> **Brief**
The answer is the line that contains "gap 1.852 eV |" followed by every later line of the entries below, each repeated exactly, and nothing else.

Records drawn from a dataset:
Calculated properties

rhombohedral Au3Fe3O8 (space group R32), -3% biaxial strain in the (0001) plane, other dimensions held by GGA-PBE => net spin moment 0.54 μ_B/atom
trigonal AlGa2N3 (space group P3m1), +4.5% biaxial strain in the (0001) plane, other dimensions held by HSE06@PBE => calculated band gap 2.85 eV [experiment: AlGa2N3 (alloy, P63mc): band gap 4.09 eV (film, photoluminescence peak)]
monoclinic HfMoO8V2 (space group P2) by RPBE => density of electronic states g(E) within roughly 0.4 eV on either side of the Fermi level 0.558 states/eV per atom, spin polarization near EF 93.76 %, maximum site-projected spin moment 1.632 μB
rock-salt titanium(III) nitride, +1% uniaxial strain along [001] by PBE+D3(BJ)-ATM => density of states at the Fermi energy 0.418 states/eV per atom, mean carrier speed at the Fermi energy 7.168 10⁵ m/s, strain energy 1.763 meV atom⁻¹, uniaxial stress σ (positive in tension) 5.871 GPa
rhombohedral FeO3Tl (space group R-3c), -2% biaxial strain in the (10-10) plane by GGA-PBE => net spin moment 0.59 μ_B/atom
zinc-blende indium monophosphide (space group F-43m) by GW (G0W0 from PBE) => calculated band gap 1.21 eV [experiment: band gap 1.35 eV (300 K)]
Li2CdPb (space group Fm-3m) by r2SCAN meta-GGA => bulk modulus B 36 GPa
hexagonal AgFeP (space group P-62m) by PET-OMat-S (machine-learned potential) => average volume per atom 15.0 Å³ per atom
ZnO (space group R-3m), on the lattice of NiO by PET-OMat-S (machine-learned potential) => GH 71.50 GPa, Young's modulus E in the Hill approximation 194.1 GPa, C11 321.4 GPa, C12 178.5 GPa, C13 180.2 GPa, C33 320.4 GPa [experiment: unstrained ZnO (P63mc): Young's modulus 123 GPa; unstrained ZnO (hexagonal, P63mc): shear modulus 45 GPa (293 K, polycrystal average from single-crystal data)]
trigonal LaLuO3 (lanthanum lutetium oxide) (space group P3m1), +1.6% biaxial strain in the (0001) plane by MACE-MPA-0 (machine-learned potential) => strain energy 5.407 meV atom⁻¹, mean in-plane stress σ∥ (positive = tensile) 3.596 GPa
FeS (iron monosulfide), ultrathin sheet by GGA-PBE (remark: without LO-TO splitting) => top zone-centre optical mode 404 1/cm
Mg3SeTe2 (space group Imm2), +1.5% uniaxial strain along [100] by PET-MAD-S 1.6 (machine-learned potential) => average volume per atom 31.2 Å³ per atom
trigonal CdHgTe3Zn (space group P3m1), -3.6% biaxial strain in the (0001) plane by GGA-PBEsol => lowest ω_opt(Γ) (< 0 if imaginary) 21.32 1/cm
rhombohedral CdMg2O5Zn2 (space group R3m), +2.25% biaxial strain in the (10-10) plane, other dimensions held by DFT-LDA => calculated band gap 0.47 eV
Zn2GeSiN4 (space group P21), +3% biaxial strain in the (100) plane by GGA-PBE => longest Ge–neighbour distance in the first coordination sphere 1.903 Å, relative change in the (100) interplanar spacing -1.706 %
B2 ScAl (space group Pm-3m) by optB88-vdW (remark: without LO-TO splitting) => top zone-centre optical mode 267 1/cm
tetragonal In2Te5 (diindium pentatelluride) (space group I4/m) by MACE-MPA-0 (machine-learned potential) => lowest ω_opt(Γ) (< 0 if imaginary) 37.27 1/cm
WMoO6 (space group Pmma) by HSE06@PBE => calculated min. direct gap 1.770 eV
trigonal AlGaIn2N4 (space group P3m1), +0.5% biaxial strain in the (11-20) plane by PET-OMAD-S (machine-learned potential) => strain energy 0.615 meV atom⁻¹, mean in-plane stress σ∥ (positive = tensile) 1.467 GPa
monoclinic Al2As3GaIn3P3 (space group Cm), -2% uniaxial strain along [001] by GGA-PBE => average volume per atom 24.9 Å³ per atom
monoclinic Ta2O5 (ditantalum pentoxide) (space group C2/m), -1.5% biaxial strain in the (001) plane by GGA-PBE (remark: doubtful) => harmonic average of the effective mass of holes over crystal directions 1.067 m0
rhombohedral Al2Te3 (dialuminum tritelluride) (space group R3) by GGA-PBEsol (remark: doubtful) => average high-frequency dielectric constant 8.912, n_avg (long-wavelength limit, mean over directions) 2.985
Rb2Pd3Se4 (space group Fddd), -0.75% biaxial strain in the (001) plane by MACE-MPA-0+D3(BJ) (machine-learned potential) => average volume per atom 25.8 Å³ per atom
double perovskite BiCs2I6Na, -0.75% biaxial strain in the (111) plane by GGA-PBE => average volume per atom 48.7 Å³ per atom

Computed values

| formula | space group | case | lab value | theory | remark | result |
|---|---|---|---|---|---|---|
| rhombohedral Li₂TiI₆ | R-3 | - | - | DFT-LDA | - | calculated smallest direct gap 0.820 eV |
| hexagonal Sr₂Ag₂PAs | P-6m2 | - | - | r2SCAN meta-GGA | - | calculated smallest direct gap 0.316 eV |
| trigonal HfSi₂C₃ | P3m1 | - | - | DD-RSH-CAM | - | calculated smallest direct gap 1.862 eV |
| tetragonal SnSi₉ | I-4 | - | - | r2SCAN meta-GGA | - | calculated smallest direct gap 1.414 eV |
| ZrSe2 | R-3m | - | ZrSe2 (P-3m1): smallest direct gap = 1.61 eV | SCAN | - | calculated smallest direct gap 1.407 eV |
| orthorhombic Ga₃BNAs₃ | Pmm2 | - | - | HSE06 hybrid DFT | - | calculated smallest direct gap 0.158 eV |
| trigonal Pb₂MgS₃ | P-3m1 | - | - | DD-r2SCANH | - | calculated smallest direct gap 1.669 eV |
| monoclinic AlB₂N₃ | Cm | -2% uniaxial strain along [100] | - | rev-vdW-DF2 | - | calculated smallest direct gap 3.320 eV |
| γ-InSe | R3m | -1% uniaxial strain along [1-100] | unstrained InSe (rhombohedral, R3m): smallest direct gap = 1.35 eV | GW (G0W0 from HSE06) | - | calculated smallest direct gap 1.655 eV |
| half-Heusler TiPdGe | - | -1.5% biaxial strain in the (110) plane | - | revPBE0 | - | calculated smallest direct gap 2.603 eV; energy relative to the unstrained cell 6.255 meV/atom; mean in-plane stress, positive in tension -4.163 GPa |
| Ag2BaSrSb2 | P-4m2 | on the lattice of Na2BaSrSb2 | - | DD-r2SCANH | - | calculated smallest direct gap 0.891 eV |
| orthorhombic GaAl₄PAs₄ | Imm2 | at 1.5 GPa | - | DD-RSH-CAM | - | calculated smallest direct gap 2.409 eV |
| CsIn4I5 | I4/m | - | - | vdW-DF3-opt2 | - | calculated smallest direct gap 1.791 eV |
| CsKH2S2 | Pm | -2% biaxial strain in the (100) plane | - | HISS | - | calculated smallest direct gap 4.661 eV |
| TiPdPb | F-43m | on the lattice of TiPdSn | - | r2SCANh | - | calculated smallest direct gap 1.698 eV |
| cubic HfNH | F-43m | - | - | AM05 | - | calculated smallest direct gap 2.132 eV |
| monoclinic PbCd₃Se₂S₂ | C2 | +4.5% shear strain between [001] and [010] | - | MS-B86bl | - | calculated smallest direct gap 2.159 eV |
| monoclinic HgN₂ | C2/m | - | - | HISS | - | calculated smallest direct gap 1.746 eV |
| orthorhombic Ca₂ThS₄ | Cmmm | -4.5% uniaxial strain along [001], other dimensions held | - | PBE0+SOC | - | calculated smallest direct gap 4.043 eV |
| Li2SiS3 | Cmc21 | at 4 GPa | - | DFT-LDA | - | calculated smallest direct gap 3.099 eV |
| rhombohedral K₂PbSe₂O₈ | R-3m | -0.8% biaxial strain in the (11-20) plane | - | TPSSh | - | calculated smallest direct gap 5.280 eV |
| monoclinic RbAuSeTe₂ | C2/c | - | - | HSE06 hybrid DFT | - | calculated smallest direct gap 1.353 eV |
| orthorhombic Mg₂SO | Cmmm | - | - | PBE0 | - | calculated smallest direct gap 3.998 eV |
| InTaF6 | R-3m | - | - | r2SCAN meta-GGA | - | calculated smallest direct gap 4.120 eV |
| stannite Cu₂CdSnSe₄ | I-42m | - | band gap = 0.9 eV (stannite, 298 K) | HLE17 | - | calculated smallest direct gap 0.278 eV |
| LiCa2AgBr6 | R3 | +3% uniaxial strain along [1-100] | - | HSE06 hybrid DFT | - | calculated smallest direct gap 4.539 eV; energy relative to the unstrained cell 1.770 meV/atom; uniaxial stress, positive in tension 0.639 GPa |
| tetragonal SnGeS₄ | I-4 | +3% biaxial strain in the (100) plane | - | HSE06 hybrid DFT | - | calculated smallest direct gap 3.300 eV |
| monoclinic Rb₂HOCl | P2₁/m | - | - | r2SCAN+D3(BJ)-ATM | - | calculated smallest direct gap 4.318 eV |
| 4H-GaSe | - | +2% uniaxial strain along [11-20] | GaSe (P63mc): band gap = 3.0 eV (film, 2 layers, 77 K, scanning tunnelling spectroscopy) | RS-DDH | - | calculated smallest direct gap 1.687 eV |
| monoclinic CdZn₂SeTeS | Cm | - | - | DD-RSH-CAM | - | calculated smallest direct gap 1.852 eV |
| tetragonal Pb₃Sn₂SeTe₄ | I4mm | - | - | DFT-LDA | doubtful: the gap is so narrow that the bands may be crossed or inverted | calculated smallest direct gap 0.089 eV |
| ramsdellite TiO2 | Pnma | at 5 GPa | TiO2 (anatase, I41/amd) at ambient pressure: smallest direct gap = 3.98 eV (experiment quoted from earlier work) | HSE06 hybrid DFT | - | calculated smallest direct gap 4.383 eV |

> **Exercise response**
| monoclinic CdZn₂SeTeS | Cm | - | - | DD-RSH-CAM | - | calculated smallest direct gap 1.852 eV |
| tetragonal Pb₃Sn₂SeTe₄ | I4mm | - | - | DFT-LDA | doubtful: the gap is so narrow that the bands may be crossed or inverted | calculated smallest direct gap 0.089 eV |
| ramsdellite TiO2 | Pnma | at 5 GPa | TiO2 (anatase, I41/amd) at ambient pressure: smallest direct gap = 3.98 eV (experiment quoted from earlier work) | HSE06 hybrid DFT | - | calculated smallest direct gap 4.383 eV |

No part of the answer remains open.